The governor of the Abidjan district and former head of the Independent Electoral Commission (CEI), Robert Beugré Mambé, was named the new Prime Minister of Côte d'Ivoire on Monday and is expected to form a new government within the week, two years before the next presidential election.

President Alassane Ouattara asked the new Prime Minister to "propose a new government as soon as possible", announced the Secretary General of the Presidency, Abdourahmane Cissé, reading the decree appointing Mr. Mambé.

Robert Beugré Mambé, 71, is particularly known in Côte d'Ivoire for having been president of the CEI between 2005 and 2010, before the serious post-electoral crisis of 2010-2011. He had assumed this crucial function in a torn country and was dismissed from his position a few months before the presidential election.

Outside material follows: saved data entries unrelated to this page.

| Formula | Space group | System | measured | Functional | Remark | Result |
|---|---|---|---|---|---|---|
| cubic CoPb | No. 221 | on the lattice of CoSn | - | PBEsol | - | electronic density of states near the Fermi level (within about 0.2 eV) 1.042 states/eV per atom; average vF 2.787 10⁵ m/s; DOS spin polarization near EF -55.79 %; G_VRH 25.77 GPa; Young's modulus (Voigt–Reuss–Hill average) 73.95 GPa; elastic stiffness constant C11 220.5 GPa |
| trigonal TiTeSe | No. 156 | on the lattice of PdTeSe | - | rev-vdW-DF2 | doubtful | electronic density of states near the Fermi level (within about 0.2 eV) 0.567 states/eV per atom |
| cubic Mn4N | No. 221 | - | ordered moment = 0.9 μB (for Mn, face-centre Mn site, antiparallel to corner Mn) | BLYP | doubtful | electronic density of states near the Fermi level (within about 0.2 eV) 1.093 states/eV per atom; DOS spin polarization near EF 54.24 %; largest on-site spin moment 3.342 Bohr magnetons |
| WTi3Si4 | Pmm2 | - | - | r2SCAN | doubtful: the average over energy may be far from the value at the Fermi level itself, and can even change the other way | electronic density of states near the Fermi level (within about 0.2 eV) 0.443 states/eV per atom |
| orthorhombic CdZn9 | No. 38 | at 7.5 GPa | - | PBEsol | - | electronic density of states near the Fermi level (within about 0.2 eV) 0.202 states/eV per atom |
| hexagonal BiTaAs2Cl2 | No. 187 | - | - | r2SCAN+rVV10 | - | electronic density of states near the Fermi level (within about 0.2 eV) 0.487 states/eV per atom |
| InGaNSb | R3m | +2% biaxial strain in the (0001) plane, other dimensions held | - | PBE | - | electronic density of states near the Fermi level (within about 0.2 eV) 0.197 states/eV per atom; direction-averaged in-plane stress σip (positive for tension) 2.650 GPa |
| orthorhombic TiSi | No. 65 | +2.25% biaxial strain in the (001) plane, other dimensions held | - | r2SCAN | - | electronic density of states near the Fermi level (within about 0.2 eV) 0.537 states/eV per atom; E_strained − E_unstrained 12.99 meV per atom; direction-averaged in-plane stress σip (positive for tension) 6.059 GPa |
| orthorhombic HfTiSi4 | No. 38 | +2.4% uniaxial strain along [100], other dimensions held | - | LDA | - | electronic density of states near the Fermi level (within about 0.2 eV) 0.246 states/eV per atom |
| orthorhombic Ta2MoCN2 | No. 38 | - | - | r2SCAN | - | electronic density of states near the Fermi level (within about 0.2 eV) 0.166 states/eV per atom |
| orthorhombic Cu2NiSn | No. 59 | +4.5% biaxial strain in the (001) plane, other dimensions held | - | PBEsol | - | electronic density of states near the Fermi level (within about 0.2 eV) 0.461 states/eV per atom; E_strained − E_unstrained 48.95 meV per atom; direction-averaged in-plane stress σip (positive for tension) 11.75 GPa |
| tetragonal Fe2Pt3Ni3 | No. 99 | - | - | PBE | - | electronic density of states near the Fermi level (within about 0.2 eV) 0.837 states/eV per atom; DOS spin polarization near EF -53.75 %; largest on-site spin moment 3.057 Bohr magnetons |
| monoclinic Ta3Ge4Si2 | No. 5 | - | - | WC | - | electronic density of states near the Fermi level (within about 0.2 eV) 0.387 states/eV per atom |
| rhombohedral LaY | No. 166 | - | - | WC | - | electronic density of states near the Fermi level (within about 0.2 eV) 1.291 states/eV per atom; average vF 3.280 10⁵ m/s |
| Sr2MnPtO6 | P4/mmm | - | - | PBE | - | electronic density of states near the Fermi level (within about 0.2 eV) 0.566 states/eV per atom; DOS spin polarization near EF 16.85 % |
| orthorhombic Ag3Cu2NiSn2 | No. 25 | -2.25% biaxial strain in the (001) plane, other dimensions held | - | PBEsol | - | electronic density of states near the Fermi level (within about 0.2 eV) 0.326 states/eV per atom; E_strained − E_unstrained 15.11 meV per atom; direction-averaged in-plane stress σip (positive for tension) -7.034 GPa |
| orthorhombic WTiSi2 | No. 26 | -1% uniaxial strain along [001] | - | PBEsol | - | electronic density of states near the Fermi level (within about 0.2 eV) 0.690 states/eV per atom; E_strained − E_unstrained 0.839 meV per atom; uniaxial stress (+ tensile, − compressive) -1.837 GPa |
| trigonal Cd2FeClBr5 | No. 156 | -2.25% biaxial strain in the (0001) plane, other dimensions held | - | rVV10 | - | electronic density of states near the Fermi level (within about 0.2 eV) 0.363 states/eV per atom; DOS spin polarization near EF -100 %; largest on-site spin moment 3.474 Bohr magnetons; E_strained − E_unstrained 6.757 meV per atom; direction-averaged in-plane stress σip (positive for tension) -1.886 GPa |
| CoPt2Si6 | I4/mmm | - | - | r2SCAN | - | electronic density of states near the Fermi level (within about 0.2 eV) 0.146 states/eV per atom |
| hexagonal LaZn3C2 | No. 191 | - | - | revPBE | doubtful | electronic density of states near the Fermi level (within about 0.2 eV) 0.381 states/eV per atom |
| W4Te3S5 | - | sheet, -0.75% biaxial strain in its plane | - | SCAN | - | electronic density of states near the Fermi level (within about 0.2 eV) 0.220 states/eV per atom |
| cubic RuNi2Al | No. 225 | on the lattice of MnNi2Al | - | WC | - | electronic density of states near the Fermi level (within about 0.2 eV) 1.449 states/eV per atom; average vF 1.422 10⁵ m/s; DOS spin polarization near EF -39.05 %; largest on-site spin moment 0.404 Bohr magnetons |
| HfV2WN2 | P4mm | - | - | PW91 | - | electronic density of states near the Fermi level (within about 0.2 eV) 0.560 states/eV per atom |
| CaCuO2 | P4/mmm | +2.4% biaxial strain in the (001) plane | - | LDA | - | electronic density of states near the Fermi level (within about 0.2 eV) 0.190 states/eV per atom; average vF 6.314 10⁵ m/s; E_strained − E_unstrained 18.72 meV per atom; direction-averaged in-plane stress σip (positive for tension) 11.35 GPa |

This election led to a clash between supporters of Alassane Ouattara, the winner, and those of outgoing President Laurent Gbagbo, leaving more than 3,000 dead.

A Protestant preacher with greying hair and father of four children, Robert Beugré Mambé has been the governor of the Abidjan district since 2011, a position where he oversaw the major transformations of the Ivorian economic capital.

Elected deputy in 2018, he was promoted in 2022 within the Rassemblement des Houphouetistes pour la Démocratie et la Paix (RHDP), the ruling party, ahead of number 3 in this formation.

Born in Abiaté, near Dabou (south), Mr. Mambé embodies a face from the south of the country, like his predecessor Patrick Achi , in an RHDP which has a strong electoral base in the north. He is also a defector from the Democratic Party of Côte d'Ivoire (PDCI), a former single party that is now the main opposition party.

The next presidential election is scheduled for the end of 2025 in Ivory Coast and Alassane Ouattara has not yet indicated whether or not he intends to run for a fourth term. In February 2022, he said he had half a dozen names in mind for his possible succession.

The RHDP is the big favorite in this presidential election, especially after its overwhelming victory in the local elections in September where it won 60% of the municipalities and 80% of the regions.